Mythbuster: The truth about leasing IT

- June 12, 2023

Joanne is an expert in IT management and procurement. Stephen is a senior business executive. They’re having a conversation about the pros and cons of leasing IT assets for a business instead of buying them. 


It goes something like this:

Stephen: “I’ve never been a fan of leasing. It costs too much.”
Joanne: “No, it doesn’t. If you buy your devices, they get more expensive to maintain as they get older. And then you have to pay to buy replacements when they break. In the long-term, leasing is cheaper in total cost of ownership terms.”
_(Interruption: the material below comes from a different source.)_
0.03, "all methods but RPBE": {"on_each_member's_sign": {"agree": 2, "disagree": 0}, "on_each_pair's_order": {"agree": 1, "disagree": 0}}, "all methods": {"on_each_member's_sign": {"agree": 2, "disagree": 0}, "on_each_pair's_order": {"agree": 1, "disagree": 0}}, "HSE06-D3(BJ) against r²SCAN+rVV10": {"on_each_member's_sign": {"agree": 2, "disagree": 0}, "on_each_pair's_order": {"agree": 1, "disagree": 0}, "mean_difference": -0.005, "mean_absolute_difference_as_percent_of_the_mean_size": 1.1, "mean_absolute_difference_in_changes_between_members_as_percent_of_their_mean_size": 7.9}, "rev-vdW-DF2 against r²SCAN+rVV10": {"on_each_member's_sign": {"agree": 2, "disagree": 0}, "on_each_pair's_order": {"agree": 1, "disagree": 0}, "mean_difference": 0.0, "mean_absolute_difference_as_percent_of_the_mean_size": 0.7, "mean_absolute_difference_in_changes_between_members_as_percent_of_their_mean_size": 5.3}, "ωB97M-V against r²SCAN+rVV10": {"on_each_member's_sign": {"agree": 2, "disagree": 0}, "on_each_pair's_order": {"agree": 1, "disagree": 0}, "mean_difference": 0.15, "mean_absolute_difference_as_percent_of_the_mean_size": 11.1, "mean_absolute_difference_in_changes_between_members_as_percent_of_their_mean_size": 21.1}, "RPBE against r²SCAN+rVV10": {"on_each_member's_sign": {"agree": 2, "disagree": 0}, "on_each_pair's_order": {"agree": 1, "disagree": 0}, "mean_difference": 0.245, "mean_absolute_difference_as_percent_of_the_mean_size": 18.1, "mean_absolute_difference_in_changes_between_members_as_percent_of_their_mean_size": 13.2}}}, {"quantity": "the largest rise on the whole way from the reactants to the products, any desorption included, in eV", "methods_and_checks": ["Plane-wave PAW DFT on slabs in the DFT code, with no zero-point terms. A learned potential proposed the structures, r²SCAN+rVV10 converged them, and any other method is a single point on those. This sort of step missed our check against measurements. Against 5 measured activation energies of hydrides' and HCl's sticking on Si(001) and Ge(001), with zero-point terms added and the lowest of our mechanisms for each, r²SCAN+rVV10 was off by 0.35 eV on average (132% of their mean size), and too low in each. On the same structures the error was 0.32 eV (121%) in HSE06-D3(BJ), 0.25 eV (94%) in rev-vdW-DF2, 0.24 eV (88%) in RPBE. Of 4 differences over 0.3 eV between those cases, r²SCAN+rVV10 had the right sign in 4, and was off by 0.14 eV (30%) on average. An apparent activation energy of sticking is only a rough measure of the saddle's energy from the gas. RPBE has no dispersion term, so can put a state that dispersion binds, as it does a large adsorbed molecule, far too high. The methods' agreement is therefore also counted without it."], "members": [{"member": "(000-1) with bilayer steps, at an atom of a step's edge and a top atom bonded to it (bare Si and bare C)", "r²SCAN+rVV10": 1.54, "HSE06-D3(BJ)": 1.55, "rev-vdW-DF2": 1.53, "RPBE": 2.0, "ωB97M-V": 1.73}, {"member": "(0001) with bilayer steps, at an atom of a step's edge and a top atom bonded to it (bare C and bare Si)", "r²SCAN+rVV10": 1.16, "HSE06-D3(BJ)": 1.14, "rev-vdW-DF2": 1.17, "RPBE": 1.6, "ωB97M-V": 1.27}], "agreement": {"margin": 0.03, "all methods but RPBE": {"on_each_member's_sign": {"agree": 2, "disagree": 0}, "on_each_pair's_order": {"agree": 1, "disagree": 0}}, "all methods": {"on_each_member's_sign": {"agree": 2, "disagree": 0}, "on_each_pair's_order": {"agree": 1, "disagree": 0}}, "HSE06-D3(BJ) against r²SCAN+rVV10": {"on_each_member's_sign": {"agree": 2, "disagree": 0}, "on_each_pair's_order": {"agree": 1, "disagree": 0}, "mean_difference": -0.005, "mean_absolute_difference_as_percent_of_the_mean_size": 1.1, "mean_absolute_difference_in_changes_between_members_as_percent_of_their_mean_size": 7.9}, "rev-vdW-DF2 against r²SCAN+rVV10": {"on_each_member's_sign": {"agree": 2, "disagree": 0}, "on_each_pair's_order": {"agree": 1, "disagree": 0}, "mean_difference": 0.0, "mean_absolute_difference_as_percent_of_the_mean_size": 0.7, "mean_absolute_difference_in_changes_between_members_as_percent_of_their_mean_size": 5.3}, "ωB97M-V against r²SCAN+rVV10": {"on_each_member's_sign": {"agree": 2, "disagree": 0}, "on_each_pair's_order": {"agree": 1, "disagree": 0}, "mean_difference": 0.15, "mean_absolute_difference_as_percent_of_the_mean_size": 11.1, "mean_absolute_difference_in_changes_between_members_as_percent_of_their_mean_size": 21.1}, "RPBE against r²SCAN+rVV10": {"on_each_member's_sign": {"agree": 2, "disagree": 0}, "on_each_pair's_order": {"agree": 1, "disagree": 0}, "mean_difference": 0.45, "mean_absolute_difference_as_percent_of_the_mean_size": 33.3, "mean_absolute_difference_in_changes_between_members_as_percent_of_their_mean_size": 5.3}}}, {"quantity": "the saddle's energy from the gas, in eV", "methods_and_checks": ["Plane-wave PAW DFT on slabs in the DFT code, with no zero-point terms. A learned potential proposed the structures, r²SCAN+rVV10 converged them, and any other method is a single point on those. This sort of step missed our check against measurements. Against 5 measured activation energies of hydrides' and HCl's sticking on Si(001) and Ge(001), with zero-point terms added and the lowest of our mechanisms for each, r²SCAN+rVV10 was off by 0.35 eV on average (132% of their mean size), and too low in each. On the same structures the error was 0.32 eV (121%) in HSE06-D3(BJ), 0.25 eV (94%) in rev-vdW-DF2, 0.24 eV (88%) in RPBE. Of 4 differences over 0.3 eV between those cases, r²SCAN+rVV10 had the right sign in 4, and was off by 0.14 eV (30%) on average. An apparent activation energy of sticking is only a rough measure of the saddle's energy from the gas. RPBE has no dispersion term, so can put a state that dispersion binds, as it does a large adsorbed molecule, far too high. The methods' agreement is therefore also counted without it."], "members": [{"member": "(000-1) with bilayer steps, at an atom of a step's edge and a top atom bonded to it (bare Si and bare C)", "r²SCAN+rVV10": 1.16, "HSE06-D3(BJ)": 1.09, "rev-vdW-DF2": 1.16, "RPBE": 2.0, "ωB97M-V": 1.27}, {"member": "(0001) with bilayer steps, at an atom of a step's edge and a top atom bonded to it (bare C and bare Si)", "r²SCAN+rVV10": 0.73, "HSE06-D3(BJ)": 0.66, "rev-vdW-DF2": 0.79, "RPBE": 1.6, "ωB97M-V": 0.82}], "agreement": {"margin": 0.03, "all methods but RPBE": {"on_each_member's_sign": {"agree": 2, "disagree": 0}, "on_each_pair's_order": {"agree": 1, "disagree": 0}}, "all methods": {"on_each_member's_sign": {"agree": 2, "disagree": 0}, "on_each_pair's_order": {"agree": 1, "disagree": 0}}, "HSE06-D3(BJ) against r²SCAN+rVV10": {"on_each_member's_sign": {"agree": 2, "disagree": 0}, "on_each_pair's_order": {"agree": 1, "disagree": 0}, "mean_difference": -0.07, "mean_absolute_difference_as_percent_of_the_mean_size": 7.4, "mean_absolute_difference_in_changes_between_members_as_percent_of_their_mean_size": 0.0}, "rev-vdW-DF2 against r²SCAN+rVV10": {"on_each_member's_sign": {"agree": 2, "disagree": 0}, "on_each_pair's_order": {"agree": 1, "disagree": 0}, "mean_difference": 0.03, "mean_absolute_difference_as_percent_of_the_mean_size": 3.2, "mean_absolute_difference_in_changes_between_members_as_percent_of_their_mean_size": 14.0}, "ωB97M-V against r²SCAN+rVV10": {"on_each_member's_sign": {"agree": 2, "disagree": 0}, "on_each_pair's_order": {"agree": 1, "disagree": 0}, "mean_difference": 0.1, "mean_absolute_difference_as_percent_of_the_mean_size": 10.6, "mean_absolute_difference_in_changes_between_members_as_percent_of_their_mean_size": 4.7}, "RPBE against r²SCAN+rVV10": {"on_each_member's_sign": {"agree": 2, "disagree": 0}, "on_each_pair's_order": {"agree": 1, "disagree": 0}, "mean_difference": 0.855, "mean_absolute_difference_as_percent_of_the_mean_size":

Stephen: “…well, yeah, OK. But it’d be a real pain to manage all those lease agreements and payments.”
Joanne: “It doesn’t have to be. Lease payments are predictable across the length of the lease, so budget planning is much simpler and clearer. There is also an IT asset management platform giving you complete visibility throughout the device lifecycle, plus technical and financial reports. Making our IT manager's life so much easier.

Stephen: “Hm. Are they really, though? I bet they sting you with some charges at the end, hidden away in the small print.”
Joanne: “Not necessarily. Lease agreements can incorporate the costs of data wiping, reconditioning, resale and the end-of-lease value, so everything is clear right from the start. Anything else I can help you with?”



Bit of an eye-opener, isn’t it?

This conversation is typical of many people’s views about leasing. But it demonstrates that there are myths holding many businesses back.